Twenty-two years after they were imposed to deal with the energy crisis, an effort to repeal federal speed limits is cruising through Congress. Sen. Don Nickles (R-Okla.) has sponsored legislation that would return speed limits to the states. "Oklahoma is not Connecticut," he says, arguing that local people know better what speeds are appropriate for their highways.

Officials at the Federal Highway Administration and the National Highway Traffic Safety Administration disagree, claiming such a move would add thousands of highway fatalities. Nonsense, says Jim Baxter, president of the National Motorists Association. He points to a preliminary Federal Highway Administration report, which has not yet been released to the public, that finds no link between posted speed limits and actual driving speeds.

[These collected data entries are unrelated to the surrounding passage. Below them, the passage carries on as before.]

Te 1.835 5.879 23.251
Te 1.482 9.92 23.296
Te 1.592 1.893 23.437
Te 5.245 0.163 24.631
Te 5.425 7.809 24.618
Te 5.217 4.109 24.701
Zr 3.48 9.811 25.377
Zr 3.41 2.176 25.989
Zr 6.987 2.046 26.058
Te 1.385 4.424 26.116
Te 1.778 7.65 26.128
Te 1.636 11.677 26.768
Zr 3.899 5.885 26.917
Zr 5.921 10.943 27.487
Si 3.74 9.576 28.178
Si 3.838 3.34 28.31
Si 0.215 8.755 28.28
Si 0.305 3.562 28.355
Ir 5.743 1.917 28.536
Ir 1.927 1.868 28.638
Ir 5.259 7.782 28.741
Ir 2.297 7.791 28.762
Ir 3.814 5.403 29.71
Ir 0.272 5.387 29.848
Ir 0.247 11.345 29.835
Ir 3.872 11.402 29.813
Si 2.059 3.784 30.135
Si 5.599 3.813 30.12
Si 2.046 9.739 30.117
Si 5.601 9.729 30.133
Si 5.632 1.228 30.846
Si 2.045 1.172 30.889
Si 5.606 7.031 30.893
Si 2.052 7.095 30.935
Si 0.265 4.364 31.908
Si 3.83 4.377 31.861
Si 0.267 10.261 31.89
Si 3.818 10.284 31.871
Ir 2.058 3.044 32.501
Ir 5.6 3.047 32.508
Ir 2.05 8.948 32.534
Ir 5.596 8.934 32.483
Ir 0.264 0.736 32.576
Ir 3.838 0.737 32.569
Ir 0.261 6.617 32.566
Ir 3.831 6.605 32.551
Si 2.049 5.314 33.561
Si 5.606 5.311 33.564
Si 2.05 11.221 33.563
Si 5.609 11.205 33.558
Si 0.265 2.387 34.307
Si 3.827 2.387 34.307
Si 0.265 8.272 34.307
Si 3.827 8.272 34.307
Ir 2.046 3.706 35.35
Ir 5.608 3.706 35.35
Ir 2.046 9.591 35.35
Ir 5.608 9.591 35.35
Ir 0.266 0.118 35.398
Ir 3.828 0.118 35.398
Ir 0.266 6.003 35.398
Ir 3.828 6.003 35.398
Si 2.047 1.448 35.977
Si 5.609 1.448 35.977
Si 2.047 7.333 35.977
Si 5.609 7.333 35.977
Si 0.267 4.186 36.983
Si 3.829 4.186 36.983
Si 0.267 10.071 36.983
Si 3.829 10.071 36.983
Si 0.263 0.927 37.749
Si 3.825 0.927 37.749
Si 0.263 6.812 37.749
Si 3.825 6.812 37.749
Ir 2.044 2.572 38.1
Ir 5.606 2.572 38.1
Ir 2.044 8.457 38.1
Ir 5.606 8.457 38.1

Baxter argues that setting speed limits too low may actually cause more accidents. "Drivers who obey the current speed limit are no in synch with the traffic flow and that creates problems."

Most states already have a formula for setting speed limits on roads from city streets to highways. Under this rule, limits are set at whatever speed the 85th percentile of people actually drive. Traffic engineers assume this is a safe speed that minimizes traffic disruptions.

The Nickles bill has been passed out of committee and attached as an amendment to a highway construction bill. No timetable for a vote on it has been set, but the bill appears to have strong popular support. "We've received more call on this issue than on anything else we've done this year," says a Nickles aide.